Greece News Weekly

Before Cranes, Ancient Greeks may have used lifting machine 150 Years earlier than previously believed

How did the ancient Greeks construct their many massive temples and other buildings – one heavy block at a time – without the use of modern advanced machinery?

Cranes first appeared in ancient Greece over 2,500 years ago, however, new research suggests that a lifting machine – a kind of proto crane – was in use around 150 years earlier.

The ancient Greeks constructed their monumental architecture using a crane, which appeared in the late sixth century BCE. What the Greeks used before this, to build the impressive Archaic temples, has always remained a bit of a mystery to historians.
Prior to the current recent research it was suggested that the Greeks lifted heavy stone blocks using ramps made from mud brick, in a similar manner to the Egyptians and Assyrians had done centuries before.

Recent research published in the Annual of the British School at Athens has found that the builders of the oldest stone temples of Greek history, made use of a primitive lifting machine as early as the mid-seventh century BCE. The lifting machine would have been capable of lifting stone blocks weighing over 200 to 400 kilograms. Technically the machine is not a crane, as it did not function with winches and hoists, rather, the Greek builders redirected force by using a rope passed over a frame.
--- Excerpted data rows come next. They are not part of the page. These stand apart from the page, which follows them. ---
Simulation summary

compound & symmetry & functional & remark & result & lab value \\
\hline
Ni5Sb & C2/m & r2SCAN & the magnetic order is undecided & total magnetic moment per atom 0.3 μ_B/atom & - \\
CrLiO₂ & Fd3̄m & r2SCAN+U & - & crystal density 4.34 g/cm3; energy above the lowest-energy combination of other phases -138 meV/atom & - \\
GdScSb & P4/nmm & r2SCAN & - & total magnetic moment per atom 0.2 μ_B/atom & - \\
Ag3Co(CN)6 & C2/m & r2SCAN & - & total magnetic moment per atom 0.0 μ_B/atom & - \\
alpha-AlCaF₅ & - & PBE & - & E_form -3.7 eV per atom & - \\
CoGeSc & Pnma & r2SCAN & - & largest atomic magnetic moment 0.98 Bohr magnetons; saturation magnetization 0.00 T; spin polarization ratio at the Fermi energy (absolute value) 0.0 %; FM stabilisation energy against the most favourable competing order -38 meV per magnetic atom & - \\
PbI2 & Pa-3 & r2SCAN+rVV10 & - & E_form -0.7 eV per atom & PbI2 (P-3m1): formation enthalpy -175.48 kJ/mol (298 K) \\
CoCs₂O₄Sr & P2₁/m & r2SCAN+U & - & crystal density 4.69 g/cm3; energy above the lowest-energy combination of other phases 8 meV/atom & - \\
Task: estimate the r2SCAN meta-GGA result for an O atom (bonded to 2 Ga and 1 Zn at 1.81 to 1.97 Å) in amorphous InGaZnO$_4$ generated with a cooling rate of 270 K/ps (pristine, quenched model 8) (remark: such values missed their lab check; a learned potential made the glass).
Answer: ¹⁷O QCC (C_Q) 5.07 MHz and electric field gradient asymmetry parameter 0.14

formula; symmetry; case; functional; ΔEf [eV]
GaAl3As4; Cm; neutral Al-on-As antisite (site 1 of 8), 32-atom cell, from the pure elements; PET-OMat-S (machine-learned potential); 3.3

Simulation summary

Task: estimate the rev-vdW-DF2//r²SCAN+rVV10 result for the reaction O-Hf(MeCp)2(OMe)* + H2O + H2O → O-Hf(MeCp)2(OH)* + MeOH + H2O (co-reactant's ligand exchange; following O-H* + Hf(MeCp)2Me(OMe) → O-Hf(MeCp)2(OMe)* + CH4; the grafted Hf is bonded to one O of the surface) on silanol-terminated SiO2(101) in the α-cristobalite structure, αOH = 4.9 OH/nm² (single silanols only) (surface supercell of 1.63 nm²) (remark: r2SCAN+rVV10 missed its lab check on barriers; a higher saddle may lie on the way).
Answer: activation barrier (from the adsorbed state) 0.86 eV, transition-state energy (relative to the separated reactants) -0.29 eV, reverse barrier (from the adsorbed products) 0.11 eV and overall barrier (largest rise from any state to a later one, desorption included) 1.47 eV

Q: What does RPBE//r²SCAN+rVV10 give for the reaction O-H* + O-SiH2Cl* → (O)2SiH2* + HCl (later ligand exchange; following O-H* + SiH2Cl2 → O-SiH2Cl* + HCl; the grafted Si is bonded to one O of the surface) on mixed OH- and H-terminated Si(100)-(2×1), one of each on every dimer, OH all on one side of the dimer row (surface supercell of 1.18 nm²) (remark: r2SCAN+rVV10 missed its lab check on barriers)?
A: The activation barrier is 1.33 eV and the reverse barrier (from the adsorbed products) is 0.92 eV.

Computed values

r2SCAN gives cubic SrNb$_{31}$N$_{32}$ (Pm-3m, No. 221) a formation enthalpy of -1.09 eV per atom.
r2SCAN gives a (110)-oriented surface of tetragonal Nb$_4$MoSn$_2$Si (I4/mcm, No. 140) a WF of 4.68 eV.
r2SCAN+rVV10 gives orthorhombic mercuric bromoiodide (Cmc2$_1$, No. 36) a magnetization M of 0.00 μB/atom.
r2SCAN predicts that NbMo2O6 (P42/mnm) has a formation enthalpy of -2.30 eV per atom.
r2SCAN predicts that a (001)-oriented surface of monoclinic BaRu$_3$O$_9$ (P2$_1$/m, No. 11) has a specific surface energy of 0.51 J/m2.
r2SCAN predicts that the (101) surface of ZrTa5C5 (C2/m) has a specific surface energy of 1.99 J/m2.
r2SCAN gives Cd2V2O7 (C2/m) a modulus of rigidity (G) of 30 GPa and a Young's modulus E of 81 GPa.
evGW0 from r2SCAN gives tetragonal KMgP (P4/nmm, No. 129) a smallest direct gap from eigenvalue self-consistent GW0 of 3.19 eV.
r2SCAN predicts that $\mathrm{B_{i}}$ in orthorhombic La$_3$Ni$_2$Cu$_3$ (Cmcm, No. 63) (remark: with the framework broken) has a binding energy for single-B insertion of -0.57 eV.
r2SCAN gives Ni5Ge3 (C2/c) a spin polarization of the current (negative for minority spin) of 0.00 %, a lowest plasma frequency ω$_p$ along any direction of 3.19 eV, a largest principal plasma frequency of 3.65 eV, a ρλ figure of merit of 14.0 10⁻¹⁶ Ω m², a best-axis resistivity scaling figure of merit ρ$_0$ × λ of 12.8 10⁻¹⁶ Ω m² and a ρ × λ (worst-case axis) of 15.3 10⁻¹⁶ Ω m².
r2SCAN predicts that CuHg2BS4 (I-4) has a ρ of 6.53 g/cm3, an energy above the convex hull of competing phases of 35 meV atom⁻¹ and a cohesive energy of 3.15 eV per atom.
r2SCAN predicts that Mn7Fe (Fm-3m) has a minimum anti-site pair energy of -0.02 eV.
r2SCAN gives rhombohedral Mg$_8$CoAl$_{15}$O$_{32}$ (R-3m, No. 166) a calculated E$_g$ of 2.90 eV.
r2SCAN gives hexagonal Sc$_2$MgN (P6$_3$/mmc, No. 194) a modulus of rigidity (G) of 39 GPa and a Young's modulus E of 100 GPa.
r2SCAN predicts that hexagonal Hf$_2$Ta$_2$Al$_3$ (P6/mmm, No. 191) has a r²SCAN adsorption energy of F of -2.371 eV.
HSE06 predicts that triclinic NbSb$_3$O$_8$ (P1, No. 1) has a calculated minimum direct band gap of 3.25 eV, a calculated fundamental gap including spin–orbit effects of 3.24 eV, a ρ of 6.07 g/cm3 and an energy above the convex hull of competing phases of 3 meV atom⁻¹.
r2SCAN gives tetragonal Sr$_5$B$_4$TeO$_{14}$ (P4/mnc, No. 128) an electronic contribution to the dielectric constant from r2SCAN of 3.09.
In experiments on Ta (Im-3m), the density is 16600 kg/m³ (at STP) and the cohesive energy is 8.12 eV per atom (heat of sublimation). r2SCAN predicts that bcc elemental tantalum (treated as non-magnetic) has a ρ of 16.66 g/cm3, a cohesive energy of 7.95 eV per atom and a density of states at the Fermi energy of 1.225 per eV per atom.
a fit to the RPA's screening (on r2SCAN's bands) predicts that orthorhombic Cs$_2$CdTe$_2$ (Ibam, No. 72) has an inverse range of the dielectric screening of 1.10 Å⁻¹.
DD-r2SCANH with spin-orbit coupling gives cubic Bi$_3$ScO$_6$ (Ia-3, No. 206) a calculated E$_g$ of 3.29 eV.
HSE06 predicts that ZnBeSi2N4 (P21) has a magnetization M of 0.00 μB/atom.
r2SCAN predicts that a (013)-oriented surface of orthorhombic Ni$_7$Pt$_3$ (Pmm2, No. 25) has a specific surface energy of 2.00 J/m2.
r2SCAN gives a (113)-oriented surface of orthorhombic CeMg$_2$Rh (Cmcm, No. 63) a specific surface energy of 1.17 J/m2.
r2SCAN+rVV10 predicts that a (103)-oriented surface of tetragonal SbXe$_8$I$_7$F$_{56}$ (I4, No. 79) has a specific surface energy of 0.15 J/m2.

orthorhombic TaNb4N5 in Amm2, No. 38, C_N (site 3 of 5), with 10% carbon by DFT (LDA) -> density of states within about 0.4 eV of the Fermi level 0.260 states/eV per atom
Sn5Si2Ge in I-42m by DFT-PBEsol -> density of states within about 0.4 eV of the Fermi level 0.059 states/eV per atom, energy of mixing from SiGe3 and Sn3Si in the P-4m2 structure 8.180 meV/atom
MoRe3S4Te4 in R3m, Br substituting for S (next to 3 Re), 1 in 8 by DFT-PBE -> density of states within about 0.4 eV of the Fermi level 0.218 states/eV per atom
Ta3AlC2 MAX phase by DFT (LDA) -> density of states within about 0.4 eV of the Fermi level 0.197 states/eV per atom
tetragonal LaFeSi in P4/nmm, No. 129, neutral La_Fe, periodic cell with 24 atoms by DFT-PBE -> density of states within about 0.4 eV of the Fermi level 0.845 states/eV per atom, spin polarisation near the Fermi level -5.34 %, net spin moment of the cell 1.762 μB, largest spin moment on one atom 0.735 μB
trigonal Ga2AlPSb2 in P3m1, No. 156, As_Sb (next to 1 Al and 3 Ga), site fraction 1/8 by SCAN -> density of states within about 0.4 eV of the Fermi level 0.043 states/eV per atom
orthorhombic Ti2NbVN4 in Pmmm, No. 47, H_N (next to 2 Nb and 4 Ti), with 12.5% hydrogen by DFT-PBE -> density of states within about 0.4 eV of the Fermi level 0.566 states/eV per atom
trigonal Ga2AlN2P in P3m1, No. 156, Zn_Al (3-fold site), site fraction 1/6 by DFT-PBEsol -> density of states within about 0.4 eV of the Fermi level 0.062 states/eV per atom
rhombohedral ScNbCS in R3m, No. 160, B_C, with 25% boron by DFT (LDA) -> density of states within about 0.4 eV of the Fermi level 0.400 states/eV per atom
rhombohedral TiTaC2 in R-3m, No. 166 by DFT-PBEsol -> density of states within about 0.4 eV of the Fermi level 0.291 states/eV per atom
monoclinic PtSSe in C2/m, No. 12, Sb_S, site fraction 1/12 by DFT-PBE -> density of states within about 0.4 eV of the Fermi level 0.205 states/eV per atom
orthorhombic CoMg2Zn2O5 in Imm2, No. 44 by LAK (remark: doubtful) -> density of states within about 0.4 eV of the Fermi level 0.201 states/eV per atom, spin polarisation near the Fermi level -99.83 %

| Compound | Symmetry | Case | Method | Result |
|---|---|---|---|---|
| Ta5Se2 | I4/mmm | - | r2SCAN+rVV10 | exfoliation energy per unit area 34.4 meV/Å^2; exfoliation energy E_exf (dispersion term omitted) 8.06 meV/Å^2 |
| Ba24FeO40Sn7 | C2 | (001) surface plane | r2SCAN | surface energy σ 0.67 J m-2 |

Computed values

Compound	Space group	System	experiment	Functional	Remark	Calculated energy gap [eV]
GaPS2Se2	C2	-	-	hybrid DFT (HSE06)	-	2.81
hexagonal antiperovskite Ba3NSb	-	-	-	HISS	-	1.75
rhombohedral barium orthovanadate (Ba3V2O8)	R-3m, No. 166	+1.5% uniaxial strain along [1-100]	unstrained Ba3V2O8 (R-3m): band gap = 3.8 eV (powder, diffuse reflectance)	DFT (r2SCAN)	-	4.17
tetragonal V2MnRu3	P4/mmm, No. 123	-	-	AM05	not the ground state	0.00
monoclinic bismuth tantalate (BiTaO4)	Cm, No. 8	-	BiTaO4 (P-1): band gap = 3.06 eV (powder, UV-vis diffuse reflectance)	DFT (LDA)	-	2.78
YNiGa	P-6m2	-	-	rSCAN	-	0.00
trigonal Pb2SnS2Te	P-3m1, No. 164	+1.2% uniaxial strain along [0001]	-	SCAN	-	0.29
rhombohedral HgCd3S3Te	R3m, No. 160	-	-	hybrid DFT (HSE06)	-	0.22
cubic CsRbV2N4	F-43m, No. 216	+1% uniaxial strain along [110]	-	hybrid DFT (HSE06)	-	1.28
tetragonal YScSe2	P4/mmm, No. 123	-	-	HISS+SOC	-	0.00
monoclinic ZnC2N2S2	C2/m, No. 12	-	-	GW (G0W0 from r2SCAN)	-	5.55
orthorhombic ZnGa2SiN4	Pmm2, No. 25	-	-	optB88-vdW	-	1.23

Calculated properties

Compound	Symmetry	Case	Functional	Formation enthalpy [eV]
Sc2ZrAl6	P6/mmm	neutral Zr vacancy, 54-atom cell, from the pure elements	r2SCAN+D3(BJ)	2.80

Calculated properties

optB86b-vdW predicts that B7 In1 N8 (Cmm2) (under 4 GPa pressure) has a calculated band gap of 2.38 eV.
PBE0 gives Ba4Nb2O9 (P63/m) (+2.4% biaxial strain in the (0001) plane) a calculated band gap of 5.91 eV.
mBJ predicts that InAlPAs (Pm) (+3% uniaxial strain along [010]) has a calculated band gap of 1.74 eV.
vdW-DF-cx predicts that Al1 Cu4 In3 O8 (C2/m) has a calculated band gap of 0.54 eV.
LDA gives Ba2 In1 O6 V1 (P4/mmm) a calculated band gap of 0.00 eV.
HSE06@PBE predicts that Cl4 Zr1 (P2/c) (+1.2% uniaxial strain parallel to [100]) has a calculated band gap of 5.17 eV.
optB88-vdW gives Cu1 S3 Ta1 (Pnma) (-1.5% uniaxial strain parallel to [001]) a calculated band gap of 0.41 eV. Measurements on unstrained Cu1 S3 Ta1 (Pnma) find a band gap of 1.24 eV (photoluminescence).
PBEsol gives As1 B1 In1 Sb1 (Pmm2) (+1% biaxial strain in (001), no Poisson relaxation) a calculated band gap of 0.00 eV.
PBE gives Ge8 S3 Se2 Te3 (C2/m) a calculated band gap of 0.20 eV.
HSE03 predicts that Al3 As2 P1 (P3m1) (constrained to the Ga₃PAs₂ lattice) has a calculated band gap of 1.85 eV.
PW91 predicts that Mg2Hg3Se5 (Imm2) has a calculated band gap of 0.27 eV.
GW (G₀W₀@PBEsol) predicts that 4H-SiC (P6₃mc) (+2.25% (0001) biaxial strain) has a calculated band gap of 2.98 eV. In experiments on unstrained SiC (4H, P63mc), the band gap is 3.26 eV (below 5 K).
MS2 predicts that rock-salt LaP (Fm-3m) has a calculated band gap of 0.00 eV.
PW91 gives PdNi3 (R-3m) a calculated band gap of 0.00 eV.
HSE06 predicts that O2 Pb1 S1 Ti1 (P4/mmm) has a calculated band gap of 0.87 eV.
BLYP predicts that orthorhombic perovskite KNbO₃ (starting from the Pm structure) has a calculated band gap of 2.15 eV.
{"formula": "Cs2BaSnTe4", "sg": "I-4, #82", "xc": "r2SCAN+rVV10", "volume [Å³/atom]": 50.0}
{"formula": "Tl2GeTe2", "sg": "R-3m, #166", "xc": "r2SCAN+rVV10", "volume [Å³/atom]": 31.1}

DFT results

ScLuO3 (space group R-3c) by DFT-PBE → E_f -3.38 eV atom⁻¹
Ru9Rh (space group P-6m2), -3% biaxial strain in the (0001) plane, other dimensions held by GFN1-xTB (tight binding) → strain-induced change in total energy 46.33 meV atom⁻¹, average in-plane normal stress (+ tensile, − compressive) -19.56 GPa
AuO2F6 (space group P-1) by r2SCAN+D3(BJ) → volume 12.5 Å^3/atom [observed: volume = 13.27 Å³/atom (diffraction)]
NbTe2 (space group P63/mmc) by PBE+D3(BJ) → E_f -0.45 eV atom⁻¹
NbTiBa2O6 (space group P4/mmm), at 10 GPa by DFT-PBEsol → volume 12.4 Å^3/atom
CrTaN2 (space group P-3m1), on the lattice of TaMoN2 by DFT (LDA) → DOS within ~0.2 eV of EF 0.635 states/eV per atom, average band velocity magnitude at EF 3.642 10⁵ m/s, largest local magnetic moment (spin contribution) 0.000 Bohr magnetons
ordered Ge0.5Si0.5N (space group P3m1) by MACE-MPA-0+D3(BJ) (machine-learned potential) (remark: without LO-TO splitting) → highest-frequency Γ mode without LO–TO splitting 728 cm-1
V3WO8 (space group P2/m) by DFT-PBEsol (remark: doubtful) → largest local magnetic moment (spin contribution) 1.347 Bohr magnetons
HfSiC2 (space group R3m) by DFT-PBE (remark: doubtful) → average electron effective mass 0.45 m₀
SnMg2Cd (space group F-43m) by PET-OMat-S (machine-learned potential) → lowest optical phonon frequency at Γ (imaginary shown as negative) 73.08 cm-1
ordered Ga0.5Al0.5N (space group Pmmn) by MACE-MPA-0 (machine-learned potential) → volume 9.1 Å^3/atom
ordered W0.5Mo0.5Te2, two-dimensional crystal by LDA+SOC → ionization energy 4.87 eV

rhodium indium phosphide Rh2InP in Pmmn, (100) surface, 7.1-Å-thick slab by DFT-HSE06 → calculated electronic band gap 0.0 eV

Author of the study, Alessandro Pierattini, claims the machine was first used by the Corinthians, who also used the device to build ships and for lowering heavy sarcophagi into narrow, deep pits. The Corinthians were masters at shipbuilding, which, was the most advanced technology of the Early Archaic Period
This kind of building techniques allowed a crucial step in the development in Greek monumental architecture, from mudbrick construction to building with stone. Evidence for this building technique can be seen in the grooves found on the bottom of stones used to contract temples in both Corinth and Isthmia. The placement of the blocks involved a combination of levers and ropes that allowed for lowering each block tight up against its neighbour. This device is also the earliest documented use of the lever in Greek construction in historical times.